Not counting revivals and renewed interest, surf rock was popular from about 1962 to ’64 (a year that – not at all coincidentally – The Beatles took off in America). Originally centered around southern California, the style quickly became popular nationwide, even in places hundreds of miles form the ocean, towns that had never seen an actual surfboard.
The style was characterized by twangy electric guitars and resonant, often single-note-at-a-time guitar lines. Fender guitars and amps were the coin of that realm, and guitarists like Dick Dale were its royalty.
Monsters had long been popular in American culture, from before the earliest days of the motion picture. The 1950s saw a resurgence of interest in monster themes, and B-movies added aliens into the mix for good measure.
Musically, Zacherle (“the cool ghoul”) delivered his shtick on records, and of course Bobby “Boris” Pickett scored a massive hit with “Monster Mash.” That tune hit the charts in ’62. So by 1964, combining the two might have seemed something of a last gasp, one more cash-in before the metaphorical tide rolled out. But It’s Monster Surfing Time is more interesting than the circumstances surrounding its release might suggest. The tunes are fun and catchy, and the haunted house sound effects appended to most of the tracks aren’t overly obtrusive.
Sometimes it works better than others. With its simplistic and prominent horn charts, the midsection of “The Mad Drummer, Pt.1” sounds for all the world like a lazy rewrite of the “Batman Theme.” But “There’s a Creature in the Surfer’s Lagoon” features some delightfully rubberband-y guitar lines and ginchy combo organ, with nutty vocalizations throughout. It’s easy to imagine teens doing the frug or whatever to this one. And while “The Mad Drummer, Pt. 2” features more of those Batman horns, the organ part is brought forward in the mix where it belongs.
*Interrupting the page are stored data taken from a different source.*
Predictions of a model fitted to DFT for possibly hypothetical materials:

As₆Sb₅Ta₇Te (space group P4̄m2) by ML-DFT (LDA) → compression modulus 145 GPa
C₈CuV₁₅ (space group Cm) by ML-DFT-r2SCAN → compression modulus 228 GPa
GaLaRh₄Sb₄ (space group P4/mmm) by ML-DFT-r2SCAN → compression modulus 121 GPa
Ag₁₆Al₈Ga₇S₃₂Sc (space group I4̄) by ML-DFT-r2SCAN → compression modulus 67 GPa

## Ge0.86Al0.14O1.93 glass
ML-r2SCAN with HSE06's shift results
remark: a learned potential made the glass; this method failed a lab check
refractive index at 633 nm: 1.642

## Si0.47In0.22Pb0.23Sn0.08O1.66 glass
ML-r2SCAN with HSE06's shift results
remark: a learned potential made the glass; this method failed a lab check
refractive index at 633 nm: 1.833

## hafnium lanthanum oxynitride glass (La/(Hf+La) = 0.04, N/(N+O) = 0.18)
ML-r2SCAN with HSE06's shift results
remark: a learned potential made the glass; this method failed a lab check
refractive index at 633 nm: 2.233

## hafnium lanthanum oxynitride glass (La/(Hf+La) = 0.16, N/(N+O) = 0.13)
ML-r2SCAN with HSE06's shift results
remark: a learned potential made the glass; this method failed a lab check
refractive index at 633 nm: 2.175

## Si0.73Te0.27O2 glass
ML-r2SCAN with HSE06's shift results
remark: a learned potential made the glass; this method failed a lab check
refractive index at 633 nm: 1.662

## aluminum silicon indium oxynitride glass (Si/(Al+Si+In) = 0.23, In/(Al+Si+In) = 0.09, N/(N+O) = 0.5)
ML-r2SCAN with HSE06's shift results
remark: a learned potential made the glass; this method failed a lab check
refractive index at 633 nm: 1.927

## silicon aluminum calcium boron oxynitride glass (Al/(Si+Al+Ca+B) = 0.21, Ca/(Si+Al+Ca+B) = 0.19, B/(Si+Al+Ca+B) = 0.1, N/(N+O) = 0.28)
ML-r2SCAN with HSE06's shift results
remark: a learned potential made the glass; this method failed a lab check
refractive index at 633 nm: 1.701

## hafnium scandium zirconium oxynitride glass (Sc/(Hf+Sc+Zr) = 0.33, Zr/(Hf+Sc+Zr) = 0.18, N/(N+O) = 0.11)
ML-r2SCAN with HSE06's shift results
remark: a learned potential made the glass; this method failed a lab check
refractive index at 633 nm: 2.205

# A fitted model's guesses for known or invented materials (not simulated directly)

Within ML-r2SCAN+rVV10 with HSE06 band edges, the Chevrel-phase Mo3Te4(10-11)/α-GaF3(01-12) interface (remark: this method failed a lab check) is found to have an electron barrier height of 1.07 eV.

the hexagonal NbSe2(0001)/cubic LaP(100) interface was studied in ML-r2SCAN+rVV10 with HSE06 band edges (remark: this method failed a lab check), where its electron barrier height equals 0.02 eV.

the body-centered cubic Mo(100)/monoclinic BeP2(11-1) interface was studied in ML-r2SCAN+rVV10 with HSE06 band edges (remark: this method failed a lab check), where its electron barrier height equals 0.80 eV.

the face-centered cubic Au(111)/cubic CdSe(111)A interface, lattice match 3 was studied in ML-r2SCAN+rVV10 with HSE06 band edges (remark: this method failed a lab check), where its electron barrier height equals 0.46 eV.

Round about Side Two, the guys who wrote these songs (the label expends no effort in revealing who The Deadly Ones truly are) run out of songwriting steam. The result is a second side in which cover versions predominate. Bill Justis‘ instrumental chestnut “Raunchy” gets the Deadly Ones treatment, and other than some ghoulish yells (maybe but probably not a Theremin), it’s a straight reading of the tune, with more of the requisite yakety sax.
Duane Eddy and Lee Hazlewood‘s “Rebel Rouser” isn’t especially monster-iffic, but The Deadly Ones add carnivalesque screams, maniacal laughter, and a rebellious “yahoo!” And apparently there were a few minutes left on the sax player’s time card, so he joins in on the fun. “Igor Goes Surfing” features more vocals (of the heavily-reverbed spoken variety) than anywhere else on the disc. The album overall has a tinny, Joe Meek vibe about it, which is exactly what the music calls for. In fact, if I learned that Meek had indeed produced this LP – he almost certainly did not – I wouldn’t be the least bit surprised.
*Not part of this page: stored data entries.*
{"compound": "ZrO2(100) (P42/nmc)/Cu2WS4(001) (I-42m) interface", "method": "ML-r²SCAN+rVV10 with HSE06 band edges", "valence-band offset (film minus the substrate) [eV]": -0.3}
{"compound": "LaOF(001) (P4/nmm)/ThOSe(001) (P4/nmm) interface", "method": "ML-r²SCAN+rVV10 with HSE06 band edges", "valence-band offset (film minus the substrate) [eV]": -1.9}
{"compound": "Cmcm InBr(110) on P-4m2 AlGaAs2(100) [zincblende (110)]", "method": "ML-r²SCAN+rVV10 with HSE06 band edges", "valence-band offset (film minus the substrate) [eV]": -0.2}
{"compound": "Ba2ZnO3(010) (C2/c)/LaCuO2(01-12) (R-3m) interface", "method": "ML-r²SCAN+rVV10 with HSE06 band edges", "valence-band offset (film minus the substrate) [eV]": 0.2}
Pd2Ga (Pnma, No. 62)
functional: ML-r²SCAN
room-temperature resistivity: 16 uOhm cm

V5Ge3 (I4/m, No. 87)
functional: ML-r²SCAN
room-temperature resistivity: 95 uOhm cm

Y4Ge3Al16 (P4/mmm, No. 123)
functional: ML-r²SCAN
room-temperature resistivity: 20 uOhm cm

W2Ge (P4/mmm)
functional: ML-PBEsol with spin–orbit coupling
room-temperature resistivity: 38 uOhm cm

YB2C2 (P4/mbm, No. 127)
functional: ML-r²SCAN
room-temperature resistivity: 17 uOhm cm

BaZnSnBi (I4/mmm, No. 139)
functional: ML-r²SCAN
room-temperature resistivity: 52 uOhm cm

Nd (Fm-3m, No. 225)
functional: ML-PBEsol with spin–orbit coupling
room-temperature resistivity: 39 uOhm cm

BaZnBi2 (I4/mmm, No. 139)
functional: ML-r²SCAN
room-temperature resistivity: 49 uOhm cm

NdCuGe9C3 (Pm, No. 6)
functional: ML-r²SCAN
room-temperature resistivity: 45 uOhm cm

In2Sb2Te5 (P-3m1)
functional: ML-r²SCAN
room-temperature resistivity: 117 uOhm cm

Re4Fe3Os (Amm2, No. 38)
functional: ML-r²SCAN
room-temperature resistivity: 46 uOhm cm

Sc15Te4S9 (I4/mmm, No. 139)
functional: ML-r²SCAN
room-temperature resistivity: 85 uOhm cm

Li4Zn (R-3m)
functional: ML-r²SCAN
room-temperature resistivity: 13 uOhm cm

Zn2PdRh (Fm-3m, No. 225)
functional: ML-r²SCAN
room-temperature resistivity: 3.6 uOhm cm

LiMgPt (Cmcm, No. 63)
functional: ML-r²SCAN
room-temperature resistivity: 11 uOhm cm

Ru2MnAl (Fm-3m, No. 225)
functional: ML-GGA-PBEsol
room-temperature resistivity: 31 uOhm cm

La3ZrIn12 (P4/mmm, No. 123)
functional: ML-r²SCAN
room-temperature resistivity: 23 uOhm cm

Ti2MnFe (Fm-3m)
functional: ML-r²SCAN
room-temperature resistivity: 18 uOhm cm

CrFe (P-3m1, No. 164)
functional: ML-GGA-PBEsol
room-temperature resistivity: 43 uOhm cm

Ga5Fe9Ru6C5 (Cccm, No. 66)
functional: ML-GGA-PBEsol
room-temperature resistivity: 115 uOhm cm

Ce2Ni12P7 (P-6, No. 174)
functional: ML-GGA-PBEsol
room-temperature resistivity: 131 uOhm cm

LiCu2S2 (P-4m2, No. 115)
functional: ML-r²SCAN
room-temperature resistivity: 33 uOhm cm

Si2Bi3P6H (P-6m2, No. 187)
functional: ML-r²SCAN
room-temperature resistivity: 47 uOhm cm

Ag5CdSi (P4/mmm)
functional: ML-GGA-PBEsol
room-temperature resistivity: 7 uOhm cm

DyCuIn (P-62m, No. 189)
functional: ML-r²SCAN
room-temperature resistivity: 29 uOhm cm

Al6Zr2C7 (Fm-3m, No. 225)
functional: ML-r²SCAN
room-temperature resistivity: 53 uOhm cm

Pt14CuGe (Cmmm, No. 65)
functional: ML-GGA-PBEsol
room-temperature resistivity: 24 uOhm cm

YSe (P63/mmc)
functional: ML-r²SCAN
room-temperature resistivity: 56 uOhm cm

P (Imma, No. 74)
functional: ML-r²SCAN
room-temperature resistivity: 19 uOhm cm

Ca7Ni4Sb4Pd2Au5 (C222, No. 21)
functional: ML-r²SCAN
room-temperature resistivity: 31 uOhm cm

Mn3Ti8N12 (C2/m, No. 12)
functional: ML-GGA-PBEsol
room-temperature resistivity: 90 uOhm cm

Co3Ni10Ge2W5 (P1, No. 1)
functional: ML-r²SCAN
room-temperature resistivity: 91 uOhm cm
TiAl(101)/polar orthorhombic hafnia-type HfO₂(100) interface by ML-r2SCAN+rVV10 with HSE06 band edges -> Schottky barrier to the conduction band 1.59 eV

ML-r2SCAN gives Ag$_{5}$Zn (space group R32, no. 155) a sunlight absorbed by an opaque piece of 11.0 %. ML-r2SCAN gives Hf$_{6}$Mg$_{23}$Zr (space group Fm$\bar{3}$m, no. 225) a sunlight absorbed by an opaque piece of 32.9 %. ML-r2SCAN predicts that Sr$_{24}$Hf$_{8}$ZnAg$_{7}$ (space group Pm, no. 6) has a sunlight absorbed by an opaque piece of 43.1 %. ML-r2SCAN gives SrMgZr$_{2}$Sc$_{4}$P$_{8}$ (space group P$\bar{3}$m1, no. 164) a sunlight absorbed by an opaque piece of 58.5 %.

# Values estimated by a neural network for possibly hypothetical materials (not first-principles results)

We ran ML-r²SCAN+rVV10 with HSE06 band edges on a film of C2/c Y2SiO5(20-1) on Ima2 Ca2Ga2O5(110) and found that its valence offset (film less substrate) is -1.06 eV.

We ran ML-r2SCAN on Cu8LaHf3V6O27 (P-31m) and found that its predicted band gap is 0.00 eV.

When the LaTaNbGe2 (1 0 0) surface (I-4m2, no. 119) is calculated with ML-r2SCAN, the work function is 3.65 eV.

We ran ML-r2SCAN on the interchange of one Cu atom and one Se atom in Zr3Cu4Se4 (Immm, no. 71) (charge: 0) and found that its energy to exchange two nearby atoms is 1.99 eV.

We ran ML-r²SCAN+rVV10 on La2Ir2Al (Immm, no. 71) and found that its predicted band gap is 0.00 eV.

We ran ML-PBEsol+U on MnFeGa2O6 (P1, no. 1) and found that its static permittivity is 18.3.

When Li2Ge2S3 (C2/m, no. 12) is calculated with ML-r2SCAN, the energy of formation is -0.79 eV/atom.

When the NaTaO3/Ba0.5Pb0.5Zr0.75Hf0.25O3 heterojunction (substrate: AgTa0.25Sb0.75O3(001)) is calculated with an ML model of a dielectric-dependent hybrid+SOC (remark: this method failed a lab check), the electron barrier from the first layer into the second is 0.49 eV.

When Cs4ZnAg4N4F8 (P-1, no. 2) is calculated with ML-r2SCAN, the mean electron mass is 1.89 m_e.

We ran ML-HSEsol on Hf3Fe8Sb4 (P4/nmm, no. 129) and found that its energy of formation is -0.16 eV/atom.

When the Pt4Ga3Si (1 0 1) surface (P1, no. 1) is calculated with ML-RPBE, the adsorption energy of H by RPBE is -0.18 eV.

We ran ML-r2SCAN on Nb2SO8 (P63, no. 173) and found that its mean electron mass is 1.80 m_e.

compound  space group  method  electron band mass [mₑ]
Sr4CuZnW2O12  P4/m  ML-r²SCAN+U  1.93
At room temperature, Cs<sub>3</sub>Sc<sub>4</sub>Ga<sub>3</sub>Te<sub>12</sub> has an ML-estimated thermal conductivity of 0.364 W m⁻¹ K⁻¹. At room temperature, Rb0.7Ag0.3CdZrF7 has an ML-estimated band gap of 5.13 eV. At room temperature, Y<sub>11</sub>Ge<sub>10</sub> has an ML-estimated formation enthalpy of -0.97 eV/atom. At room temperature, Cr<sub>0.2</sub>Pd<sub>0.8</sub>Si<sub>2</sub> has an ML-estimated bulk modulus B of 144 GPa. At room temperature, IrSi0.8B0.2 (Pnma) has an ML-estimated work function φ of 5.34 electron-volts. At room temperature, NbCuAg2Te4 has an ML-estimated band gap of 1.25 eV. At room temperature, CsRh<sub>2</sub>Ge<sub>2</sub> (I4/mmm, no. 139) has an ML-estimated elastic constant C33 of 30 gigapascals. At room temperature, Nd<sub>2</sub>SrGd<sub>2</sub>O<sub>7</sub> has an ML-estimated polycrystalline shear modulus of 63 GPa. At room temperature, Na2Cd3Si2S8 has an ML-estimated band gap of 3.22 eV. At room temperature, Na<sub>2</sub>Cu<sub>2</sub>TeO<sub>1.5</sub>S<sub>4.5</sub> (C2/m, no. 12) has an ML-estimated band gap of 1.43 eV. At room temperature, K2Sn2Rh3O12 has an ML-estimated refractive index n of 2.3. At room temperature, Ba<sub>2</sub>Cd<sub>7</sub>As<sub>6</sub> has an ML-estimated formation enthalpy of -0.49 eV/atom.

With the sole exception of “The Mad Drummer, Pt. 2,” all twelve songs clock in safely under the two-and-a-half minute mark; two squeak in at around 1:40 each. Which is to say that It’s Monster Surfing Time is a brief as it is ephemeral. But quality wins over quantity every time, and this is a fun album start to finish.
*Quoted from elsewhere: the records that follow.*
# Neural-network predictions for real and hypothetical materials

[ML-r2SCAN] AlSc₉Fe₂ (P4/mmm): bulk resistivity times mean free path along the axis where the product is largest = 40.9 ×10⁻¹⁶ Ω m²
[ML-r2SCAN with HSE06 band edges] YCoO3 (Pnma), V on Co's site (remark: further charges may be stable): (+1/0) charge transition level below the CBM = 1.08 eV
[ML-r2SCAN shifted to the HSE06 gap] CuMg2AlO6 (R3): ordinary-ray index of refraction at a wavelength of 589 nm = 3.19
[ML-r2SCAN+rVV10] glassy Zn–Ca–O (41.5 at.% Zn, 8.5 at.% Ca and 50 at.% O) (remark: a learned potential made the glass): average number of nearest neighbors per cation = 4.26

Machine-learning estimates (not calculations)

[ML-DFT (r2SCAN)] Ca3TaO6 [R-3], Ca–Ta exchange defect, charge: 0: close anti-site pair energy = 1.61 eV
[ML-DFT (r2SCAN)] NaCuVO4 [Imma], Cu–Na exchange defect, charge: 0: close anti-site pair energy = 0.59 eV
[an ML model of the study of a defect (r2SCAN, against HSE06's band edges)] AgInS2 [Pna21], interstitial H atom (remark: further charges may be stable): defect formation energy at mid-gap under the most favorable growth conditions = 0.97 eV
[ML-DFT (r2SCAN)] SmScTa6N12 [Ibca]: formation enthalpy = -1.42 eV/atom
[ML-r2SCAN+U+rVV10] BiNi2Re2TaO14 [P3]: formation enthalpy = -1.72 eV/atom
[ML-DFT (r2SCAN)] In3N [Cmmm], (010) surface plane: surface energy γ = 0.23 J/m^2
[ML-hybrid DFT (HSE06)] Ca5ScAs3O14 [P-1]: estimated energy band gap = 5.63 eV
[ML-G0W0 with spin-orbit coupling] CaPbAl4O8 [P21]: estimated energy band gap = 6.08 eV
# Machine-learning estimates for possibly hypothetical materials (not simulated directly)

formula & symmetry & method & density [g/cm³] \\
\hline
La3V3SbRuW21 & P1, No. 1 & ML-r2SCAN+rVV10 & 15.1 \\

compound & symmetry & method & remark & estimated E$_{g}$ [eV] \\
\hline
rhombohedral RuMg$_{2}$Cl$_{6}$ & R$\bar{3}$, rhombohedral & ML-r2SCAN+rVV10 & - & 2.23 \\
Fe4Pd9Pt10Rh3 & R3 & ML-r2SCAN & - & 0.00 \\
orthorhombic GaCr$_{12}$Si$_{3}$ & Pmmm, orthorhombic & ML-r2SCAN & - & 0.00 \\
monoclinic V$_{2}$K$_{4}$O$_{5}$Se$_{2}$ & C2/m, monoclinic & ML-r2SCAN & - & 1.69 \\
tetragonal Pd$_{13}$AgNi$_{3}$Mg$_{3}$Hf$_{2}$ & P4mm, tetragonal & ML-r2SCAN & - & 0.00 \\
orthorhombic Nb$_{2}$SmN$_{4}$ & Cmcm, orthorhombic & ML-r2SCAN & 4f levels left out & 0.00 \\
orthorhombic PbSr$_{2}$RaTe$_{4}$ & Pmmm, orthorhombic & ML-r2SCAN & - & 2.13 \\
orthorhombic PdN$_{2}$S & Cmcm, orthorhombic & ML-r2SCAN+rVV10 & - & 0.28 \\
cubic Sc$_{5}$Sn$_{2}$PPt$_{3}$ & P$\bar{4}$3n, cubic & ML-r2SCAN & - & 0.00 \\
K2Cu2GeSe4 & Ibam & ML-r2SCAN+rVV10 & - & 0.97 \\
monoclinic SnMg$_{10}$Sb$_{2}$P$_{5}$ & C2/m, monoclinic & ML-r2SCAN+rVV10 & - & 0.04 \\
monoclinic ThHgI$_{6}$ & C2/c, monoclinic & ML-r2SCAN+U+rVV10 & - & 2.26 \\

# Values estimated by a neural network (not simulated directly)

[ML-DFT-r2SCAN] Fe66Co20La14 glass (at.%) (remark: a learned potential made the glass; the modulus is about 15% above a fully relaxed glass's): Young's modulus E = 90 GPa
[ML-r²SCAN+rVV10] C16H14Cl2Mo2Si6O5 [P-1]: predicted electronic band gap = 2.21 eV
[ML-r²SCAN+rVV10] ferroelectric orthorhombic ZrO2 (110)/Cu3Al (100) junction (remark: this method failed a lab check): work of separation = 1.61 J m-2
[ML-DFT-HSE06] SrGeSnO5 [C2/c]: electronic contribution to the dielectric constant = 3.31
[ML-r²SCAN with HSE06's shift] Ge17Sb7Te35Se41 glass (at.%) (remark: a learned potential made the glass; this method failed a lab check): predicted Tauc gap = 1.00 eV
[ML-r²SCAN+U+rVV10] ZnF4 [Cmmm]: effective mass of holes = 2.15 m0
[ML-r²SCAN+U+rVV10] Zn2MnO4 [Imma]: shear modulus μ = 67 GPa
[ML-DFT-r2SCAN] MnFe3Al4 [P4/mmm], (201) surface: work function φ = 4.45 eV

Q: What does ML-r2SCAN+rVV10 give for amorphous In41W34Co25 oxide (remark: a learned potential made the glass)?
A: The Young's modulus is 69 GPa.

Task: estimate the ML-DFT (r2SCAN) result for Ba2Sr3La4In27Cu3 (P3m1).
Answer: bulk modulus 48.1 GPa

Q: What does ML-r2SCAN on a learned potential's paths give for S migration by the interstitial mechanism in B2S3 (R-3c) (path: the easiest)?
A: The migration barrier is 0.62 eV.

Task: estimate the ML-DFT (r2SCAN) result for Nb5Mn3 (C2/m).
Answer: bulk modulus 161 GPa

Task: estimate the ML-r2SCANh result for HgZn2Si3As6 (C2).
Answer: estimated band gap 1.68 eV

Task: estimate the ML-RPBE result for the (1 2 1) Ba2NbSi2 surface (Ibam).
Answer: adsorption energy of H by RPBE -0.43 eV

Task: estimate the ML-r2SCAN+rVV10 with HSE06 band edges result for the wurtz-stannite Cu2MgSiSe4(110)/cubic BaO(100) heterointerface.
Answer: valence offset (film less substrate) 0.41 eV

Task: estimate the ML-DFT (r2SCAN) result for GdPd2 (Fd-3m).
Answer: formation energy -0.81 eV per atom

Q: What does ML-r2SCAN with HSE06's shift give for Hf0.62Ta0.22La0.16O2.03 glass (remark: a learned potential made the glass; this method failed a lab check)?
A: The estimated Tauc gap is 5.09 eV.

Q: What does ML-DFT (r2SCAN) give for the (10-10) ScPdGa surface (P63/mmc)?
A: The surface energy is 1.70 J/m².

Task: estimate the ML-DFT (r2SCAN) result for HfO2 with a Co3Nb overlayer (remark: a learned potential made the glass; this method failed a lab check).
Answer: effective work function 4.08 eV

Task: estimate the ML-r2SCAN+rVV10 result for amorphous Ge23Se37Te40 (remark: a learned potential made the glass).
Answer: Young's modulus 16.7 GPa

Surrogate-model predictions for materials that may not exist (not first-principles results).

Calculations on amorphous Ta87Nb13 oxide with ML-r2SCAN+rVV10 (remark: a learned potential made the glass) yield an E_form of -3.01 eV/atom. Calculations on Na₂AuBi (Cmcm) (at 300 K) with ML-r2SCAN+rVV10 yield a phonon thermal conductivity of the isotopically pure crystal of 0.86 W/(m K).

There’s little about the album as a whole that isn’t wholly derivative and fairly faceless. But none of that keeps it from being good, clean fun. Originally released on Vee-Jay Records (yep, the label that released Beatles records stateside before Capitol wised up), the record quickly became quite valuable. Most copies you’ll find are white label promos, and change hands for big coin, if you can even locate one. Collectables reissued the album on CD back in 2001, but a 2016 reissue from Concord (the parent company and owner of the Vee-Jay catalog) is on good old fashioned vinyl. And not plain old black vinyl, no no no. The 2016 reissue is on “slime green translucent” vinyl. It’s the one to have: the cover art is trashy, low-budget and exquisitely appropriate for the music within.